I used to hand the stickers out to team members at consulting clients. Some put them on their laptops. When conversations got bogged down, someone could point to the sticker, say the “An example would be handy…” words, and the conversation would often shift. It’s funny that a laptop sticker would carry with it more authority than just the words of a tester. I can only echo the words of the narrator of “Bartleby, the Scrivener": “Ah Bartleby! Ah humanity!” I was told at least once that just mutely pointing at the sticker on someone’s laptop would do the work. As software researcher Warren Teitelman once said in reply to an audience question: “People need more often to be reminded than informed” (paraphrased from memory). The visual reminder was needed to kick people out of a conversational rut.
So let me develop a sticker-suitable diagram that might serve the same purpose for fruitless discussions that center on binary distinctions. My design skills are, to put it mildly, not great. If you want to do a better job – I’m sure you can – have at it. I hereby place all images on this page in the public domain, except for the images not due to me (noted at the end of the post). CC0 1.0 Universal “By marking the work with a CC0 public domain dedication, the creator is giving up their copyright and allowing reusers to distribute, remix, adapt, and build upon the material in any medium or format, even for commercial purposes.” I know, I know, it’s presumptuous to think anyone would want to, but a guy can hope, can’t he? If you want me to distribute your sticker, I will.
Binaries
Good/evil, left/right, mind/body, man/woman, child/adult, handsome/ugly, liked/disliked, loyal/traitorous, theory/experiment, academic/pragmatic, particle/wave, etc. etc. etc. Binary distinctions are a way of life for us. There are two key problems with that. To show the first problem, I’ll start with an easy target, the statistical binary significant / non-significant.

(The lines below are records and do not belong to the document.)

DFT results

We ran r²SCAN+rVV10 on (NH4)2S5 (P2_1/c, no. 14) and found that its cell volume per atom is 12.8 Å³/atom. Experimentally, it has a volume of 13.35 Å³/atom (diffraction).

Compound & Space group & System & Functional & Remark & Result & measured \\
\hline
copper indium aluminum oxide (Cu3In2AlO6) & C2/m, No. 12 & - & LDA & - & calculated minimum direct band gap 0.665 eV & - \\
NbSiC2 & P63mc & - & PET-OMat-S (machine-learned potential) & - & formation energy 0.1 eV atom⁻¹ & - \\
La2NiIn5Ga5 intermetallic & I-4m2, No. 119 & +1.6% equibiaxial strain in (001) & r2SCAN & - & mean density of states in a window of roughly ±0.4 eV centred on E_F 0.325 states/eV per atom & - \\
cubic antiperovskite Ca3AsN & - & - & SevenNet-l3i5 (machine-learned potential) & - & bulk modulus K 53 GPa & - \\
hafnium niobium titanium oxide (HfNbTi2O8) & Cmm2, No. 35 & at a pressure of 2.5 GPa & PBEsol & - & distance from oxygen to the furthest atom in its first coordination sphere 2.064 Å; (V − V_0)/V_0 -1.087 % & - \\
epsilon-Ag3Sn & - & -1.5% equibiaxial strain in (001) & PBE & - & unit cell dimension a 4.815 Å; b lattice parameter 5.998 Å; length of lattice vector c 5.346 Å; ρ 9.514 g/cm^3; mean nearest-neighbour (NN) spacing 2.969 Å; min. Sn–1NN distance 2.986 Å & Ag3Sn (Pmmn): a = 2.99, c = 4.81 Å (on the paper's own axes); unstrained Ag3Sn (Pmmn): density 9.83 g/cm³ (aged filings) \\
cesium silver iron fluoride (Cs2AgFeF6) & P-3m1, No. 164 & - & PBE+U & - & magnetic moment per atom 0.2 Bohr magnetons per atom & - \\
shcherbinaite (V2O5) & - & -3.6% equibiaxial strain in (001) & r2SCAN & - & calculated band-gap energy 2.3 eV & unstrained V2O5 (orthorhombic, Pmmn): optical gap 2.2 eV (single crystal, optical absorption edge) \\
copper indium scandium oxide (Cu4In3ScO8) & P2/m, No. 10 & - & MACE-MPA-0 (machine-learned potential) & - & lowest zone-centre optic mode frequency (negative when imaginary) 33.39 cm^-1 & - \\
lead tin oxide (PbSnO3) & P4mm, No. 99 & - & GW (G0W0@PBE) & - & calculated band-gap energy 2.6 eV & PbSnO3 (Fd-3m): band gap 2.8 eV (powder, UV-vis diffuse reflectance) \\
polar orthorhombic HfO2 & Pca21, No. 29 & at a pressure of 10 GPa & PBEsol & - & mean atomic volume 10 Å^3/atom & HfO2 (P21/c) at ambient pressure: volume 11.53 Å³/atom (diffraction) \\
NiFe & C2/m & +3% uniaxial strain along [010], other dimensions held & PW91 & - & magnetic moment per atom 1.6 Bohr magnetons per atom & unstrained Fe0.5Ni0.5 (alloy, Fm-3m): saturation moment per atom 1.56 μB (single crystal, 300 K, disordered, volume magnetization) \\
CuAu-type NaBi & - & at a pressure of 1.5 GPa & CHGNet 0.3.0 (machine-learned potential) & without LO-TO splitting & ω_max(Γ) 131 cm^-1 & - \\
titanium yttrium scandium oxide (TiYSc2O6) & R32, No. 155 & - & PBE & - & formation energy -3.2 eV atom⁻¹ & - \\
ordered Mg0.75Zn0.25O & P4/mmm, No. 123 & - & revTPSS & doubtful: it includes the strain energy of another functional's geometry & total-energy difference E − E_P3m1 -106.1 meV atom⁻¹ & - \\
Y4AsO4Cl & P2/m, No. 10 & uniaxially strained by +1% along [010] & PBE & doubtful & hole eff. mass (directional harmonic avg.) 0.745 m_e & - \\
YPt2Sn2 intermetallic & I4/mmm, No. 139 & - & PET-OMat-S (machine-learned potential) & - & lowest zone-centre optic mode frequency (negative when imaginary) -50.63 cm^-1 & - \\
rubidium copper scandium nitride (RbCuScN2) & P-4m2, No. 115 & - & PBEsol & - & calculated band-gap energy 0.0 eV & - \\
ordered Sn0.6Ge0.4 & P4/mbm, No. 127 & uniaxially strained by +1% along [110] & LDA & - & mean density of states in a window of roughly ±0.2 eV centred on E_F 0.471 states/eV per atom; E(ε) − E(0) 0.381 meV atom⁻¹; tension-positive uniaxial stress 0.438 GPa & - \\
lanthanum iron oxide (LaFeO3) & Imma, No. 74 & - & TPSS & - & magnetic moment per atom 0.6 Bohr magnetons per atom & LaFeO3 (orthorhombic perovskite, Pnma): saturation moment per atom 0.0088 μB (single crystal, in a saturating field, weak ferromagnetic moment of canted antiferromagnet) \\
strontium magnesium nitride (SrMg2N2) & P-3m1, No. 164 & -1.2% equibiaxial strain in (0001) & PBE & - & low-frequency dielectric constant 19 & - \\
V4Ni4Si5P2 & I4/mmm, No. 139 & - & PBE & - & formation energy -0.5 eV atom⁻¹ & - \\
Fe2Co2PdNi3 & Pmm2 & - & MACE-MPA-0 (machine-learned potential) & - & lowest zone-centre optic mode frequency (negative when imaginary) 129.6 cm^-1 & - \\
magnesium cobalt oxide (MgCo3O4) & Pmm2, No. 25 & at a pressure of 10 GPa & PBEsol & - & mean atomic volume 10 Å^3/atom & - \\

First-principles data

[MACE-MPA-0 (machine-learned potential)] Na2CdPbO4 (I-4m2, No. 119), P = 3 GPa: elastic modulus C44 = 48.09 GPa
[PET-OMat-S (machine-learned potential)] CdHg5Se6 (Pm, No. 6): volume per atom = 30.7 Å³/atom
[GFN1-xTB (tight binding)] LiCuTi4S8 (F-43m, No. 216), -2% [111] uniaxial strain: electronic density of states near the Fermi level (within about 0.4 eV) = 0.919 states/eV per atom, strain energy Es = 1.789 meV atom⁻¹, σ_uniaxial (tensile > 0) = -1.733 GPa
[SevenNet-0 (machine-learned potential)] ordered Cd0.4Mg0.4Zn0.2Te (R3m, No. 160): volume per atom = 34.2 Å³/atom
[DFT-PBEsol] BAlSb2 (P3m1, No. 156): volume per atom = 23.2 Å³/atom
[PBE+D3(BJ)] rock-salt CdO: volume per atom = 13.1 Å³/atom; vs observed: volume 12.94 Å³/atom (diffraction)
[WC] Li9P2N (R-3m, No. 166), (10-10) biaxial strain, ε = +3%: computed electronic band gap = 0.92 eV
[DFT-PBEsol] WN (P63/mmc): min. optical phonon freq. at Γ (imag. as negative) = 118.3 cm-1
[DFT-PBEsol] rock-salt LiI: low-frequency dielectric constant = 13.6; vs observed: static permittivity 16.85
[DFT-PBE] Ti2VCN2 (Imm2, No. 44): electronic density of states near the Fermi level (within about 0.2 eV) = 0.476 states/eV per atom
[DFT-PBEsol] wurtzite BeSe, (0001) biaxial strain, ε = -3%: volume per atom = 16.1 Å³/atom
[SevenNet-0 (machine-learned potential)] SnSb2O6 (R3, No. 146), ordered R3 structure with 35% unlike-atom pairs: total energy with respect to the R3 configuration with 50% unlike-atom pairs = -4.970 meV atom⁻¹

The reality is that a probability ranges from 0.0 to 1.0:
However, scientific culture has decided that there’s a threshold for a statistically significant probability, the famous p < 0.5:
That makes thinking easier. You don’t have to look at a p value of, say, 0.09 and interpret that number in the context of the experiment in order to make the practical decision of accepting that the measured effect is real (rather than random error), and thus potentially useful to build upon.
However, it’s not making thinking better, because you’re applying a distinction that doesn’t exist in nature. For purely pragmatic reasons, you’ve created a sharp binary, two different categories instead of a spectrum:
Indeed, I’d argue that, in such cases, it’s more descriptive of the actual thinking to stop hinting at the underlying spectrum:
I’ve labeled the circles “good” and “bad” because that’s the second of the two problems: we have a strong habit of assigning moral or emotional valence “Valence, also known as hedonic tone, is a characteristic of emotions that determines their emotional affect (intrinsic appeal or repulsion).” – Wikipedia I’ve recently become strangely fond of that word. “Salience,” too. to the two categories. Not only are the categories disjoint, one is better than the other. I’ve indicated that with the coloring and also by placing “good” higher than “bad.“ Humans tend to think of “up” as the direction of “good.” That’s why heaven is up. That’s why someone might leave their job to pursue a “higher calling.” And so on. See Lakoff and Johnson, Metaphors We Live By.
Come to think of it, the picture shown above suggests good declining into bad (since change happens in time, and time flows left to right for me, a native English writer). It’s more appealing to show progress rather than decline:
That’s better.
In the jargon, one half of a binary distinction is “privileged” and the other is “marginalized.” Because of that, such distinctions are often called “binary oppositions,” building conflict into the morality play.
It’s not surprising or a problem, really, that scientists privilege statistical significance over non-significance: significance means they accomplished their goal, which is good.
But for other oppositions, things get more problematic:
- mind/body
- theory/experiment
- academic/pragmatic
- man/woman
There’s some debate, I understand, whether the direction “right” has historically been privileged over “left.” All I can say is that I remember my dad (born 1920) telling me his brother Richard was born left-handed. The schoolteacher in their small East Prussian peasant village forced Richard to write right-handed. Not for any practical reason that I recall, but just because that’s the right way to write, the right way for a person to be.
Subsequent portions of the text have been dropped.